Iowa already knows it will face the Bulldogs without all-Big Ten tight end Noah Fant. The 6-5, 241-pounder from Omaha, Neb., announced Friday that he will skip his senior year and the bowl game to enter the NFL draft.
Ferentz said he has talked with a “handful” of Iowa players on the possibility of leaving early for the NFL.
“The NFL put a really good, informational packet out this year,” Ferentz said. “I shared it with the players and their parents. It’s an educational process for all to go through and gather good information, reliable information from people that really know the draft and can project it and know the draft board this year.
“But again, it just gets down to a personal decision for the players involved. We’ll let the process play out and see where it all goes.”
Hooker, tight end T.J. Hockenson and quarterback Nate Stanley were among that handful. Defensive end Anthony Nelson has said he will wait and see what he hears from the NFL draft advisory board.
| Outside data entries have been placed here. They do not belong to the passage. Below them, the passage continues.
Formula  Symmetry  System  Method  Remark  (0/-1) thermodynamic transition level above the valence band edge [eV]
Sr2BiV3O11  P-1  interstitial H  ML-r2SCAN with HSE06 band edges  further charges may be stable  3.83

Learned estimates of DFT results (not simulated directly)

a-Si18As26S56 (at.%) was studied in an ML model of a learned potential, where its density equals 2.3 g/cm³.
a-Si11As17Te9Se63 (at.%) was studied in an ML model of a learned potential, where its density equals 4.0 g/cm³.
Within an ML model of a learned potential, a-(SiO2)0.61(CaO)0.39 is found to have a density of 2.8 g/cm³.
Within an ML model of a learned potential, amorphous Si48La42Ti10 oxynitride with 31% N is found to have a density of 4.6 g/cm³.
Within an ML model of a learned potential, a-Ga9As66Te14Se11 (at.%) is found to have a density of 4.8 g/cm³.
Within an ML model of a learned potential, amorphous Al61Si21Y18 oxide is found to have a density of 3.2 g/cm³.
Within an ML model of a learned potential, a-(SiO2)0.691(Al2O3)0.212(MgO)0.097 is found to have a density of 2.4 g/cm³.
Within an ML model of a learned potential, a-Ga33Ge30Te37 (at.%) is found to have a density of 5.1 g/cm³.
amorphous Sb45Sr44Ta11 oxynitride with 17% N was studied in an ML model of a learned potential, where its density equals 5.0 g/cm³.
Within an ML model of a learned potential, a-As29Te61Se10 (at.%) is found to have a density of 5.4 g/cm³.
a-Ge24Si11As21Te35Se9 (at.%) was studied in an ML model of a learned potential, where its density equals 4.8 g/cm³.
a-Ga38Sb16Te46 (at.%) was studied in an ML model of a learned potential, where its density equals 5.3 g/cm³.
Within an ML model of a learned potential, a-Se14S86 (at.%) is found to have a density of 2.3 g/cm³.
Within an ML model of a learned potential, amorphous As95Ta5 oxynitride with 32% N is found to have a density of 4.3 g/cm³.
amorphous magnesium silicon titanium oxynitride (Mg0.57Si0.39Ti0.04O1.285N0.097) was studied in an ML model of a learned potential, where its density equals 2.8 g/cm³.
amorphous As11Si38Ge8Se34Te9 was studied in an ML model of a learned potential, where its density equals 3.7 g/cm³.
Estimates, from a fitted model

Columns: ML-estimated band-gap energy [eV]; ML-estimated bulk modulus B [GPa]
Cd₀.₇₈Zn₀.₂₂Se = 1.8 55
RbRhO₂ = 1.8 98
VBi(SO₄)₂ = 2.3 43.4
KInO₂ (R3̄m, No. 166) = 3.9 99
Cd₀.₅Mg₀.₅S₀.₃Se₀.₇ = 2.9 53
Sb₂S₀.₀₆Se₂.₉₄ = 1.2 29.9
Ba₀.₉Zn₀.₁Ga₂SiS₆ = 3.7 44.4
Rb₅SiP₃ = 1.6 19.7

{"compound": "In3ScLi2SiTe3Se6", "space_group": "Pc", "system": "300 K", "method": "ML-DFT (r2SCAN)", "lattice thermal conductivity without isotope scattering [W/(m·K)]": 1.60}
{"compound": "Cs2Ag2ZrS4", "space_group": "C222", "system": "temperature: 300", "method": "ML-DFT (r2SCAN)", "isotopically pure average lattice thermal conductivity at 300 K (r2SCAN, BTE) [W/(m·K)]": 0.74}
{"compound": "In2Sr2O5", "space_group": "Pbcm", "system": "300 K", "method": "ML-r2SCAN+rVV10", "lattice thermal conductivity without isotope scattering [W/(m·K)]": 3.14}
{"compound": "MnBiBa2S5", "space_group": "Cmc21", "system": "300 K", "method": "ML-r2SCAN+rVV10", "lattice thermal conductivity without isotope scattering [W/(m·K)]": 1.07}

LaAlTeO6 (space group P-6c2, No. 188), aluminum-site lithium, growth conditions most conducive to defect formation | ML-r²SCAN with HSE06 band edges (remark: further charges may be stable) | formation energy with Fermi level in mid gap 1.54 eV
Cd2Ga4SiP4S4 (space group P-4, No. 81), vacancy on the sulfur sublattice, growth conditions most conducive to defect formation | ML-r²SCAN with HSE06 band edges (remark: further charges may be stable) | formation energy with Fermi level in mid gap 1.51 eV
SrSc2TiS6 (space group C2/m), S on Sr's site, in the growth that favours it most | ML-r²SCAN+rVV10 with HSE06 band edges (remark: further charges may be stable) | formation energy with Fermi level in mid gap 1.34 eV
CdZn3Se4 (space group P-43m, No. 215), zinc-site sodium, growth conditions most conducive to defect formation | ML-r²SCAN with HSE06 band edges (remark: further charges may be stable) | formation energy with Fermi level in mid gap 0.54 eV
SrZn2As2 (space group Pnma, No. 62), strontium-site calcium, growth conditions most conducive to defect formation | ML-r²SCAN with HSE06 band edges (remark: further charges may be stable) | formation energy with Fermi level in mid gap 0.05 eV
GdTaO3 (space group Amm2), N on O's site, in the growth that favours it most | ML-r²SCAN with HSE06 band edges (remark: further charges may be stable) | formation energy with Fermi level in mid gap 0.02 eV
SrMoO4 (space group P21/c, No. 14), oxygen-site chlorine, growth conditions most conducive to defect formation | ML-r²SCAN with HSE06 band edges (remark: further charges may be stable) | formation energy with Fermi level in mid gap 0.86 eV
Mg2HgZn2Te5 (space group I-4m2, No. 119), zinc-site ruthenium, growth conditions most conducive to defect formation | ML-r²SCAN+rVV10 with HSE06 band edges (remark: further charges may be stable) | formation energy with Fermi level in mid gap 1.94 eV
CdZn2Se3 (space group Cc, No. 9), zinc-site lithium | an ML model of the study of a defect (r²SCAN+rVV10, against HSE06's band edges, with one trapped carrier's self-interaction removed) (remark: further charges may be stable) | defect's formation energy in mid-gap, under the growth that favours it 0.11 eV
KMgSb (space group P4/nmm, No. 129), magnesium interstitial, growth conditions most conducive to defect formation | ML-r²SCAN+rVV10 with HSE06 band edges (remark: further charges may be stable) | formation energy with Fermi level in mid gap 1.70 eV
CaIn2O4 (space group Fd-3m, No. 227), calcium-site promethium, growth conditions most conducive to defect formation | ML-r²SCAN with HSE06 band edges (remark: further charges may be stable) | formation energy with Fermi level in mid gap -0.94 eV
Al5Sb4P (space group Cmc21, No. 36), vacancy on the phosphorus sublattice, growth conditions most conducive to defect formation | ML-r²SCAN+rVV10 with HSE06 band edges (remark: further charges may be stable) | formation energy with Fermi level in mid gap 2.47 eV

“There are a wide variety of offenses people play in college and who knows what will translate and what won’t,” Stanley said Sunday. “At the same time, it’s always nice to get feedback from the people who’ll be looking at you seriously in the upcoming future.”
After the Pinstripe Bowl last year, cornerback Josh Jackson and offensive lineman James Daniels announced they were leaving a year early for the NFL. Both were drafted in the second round.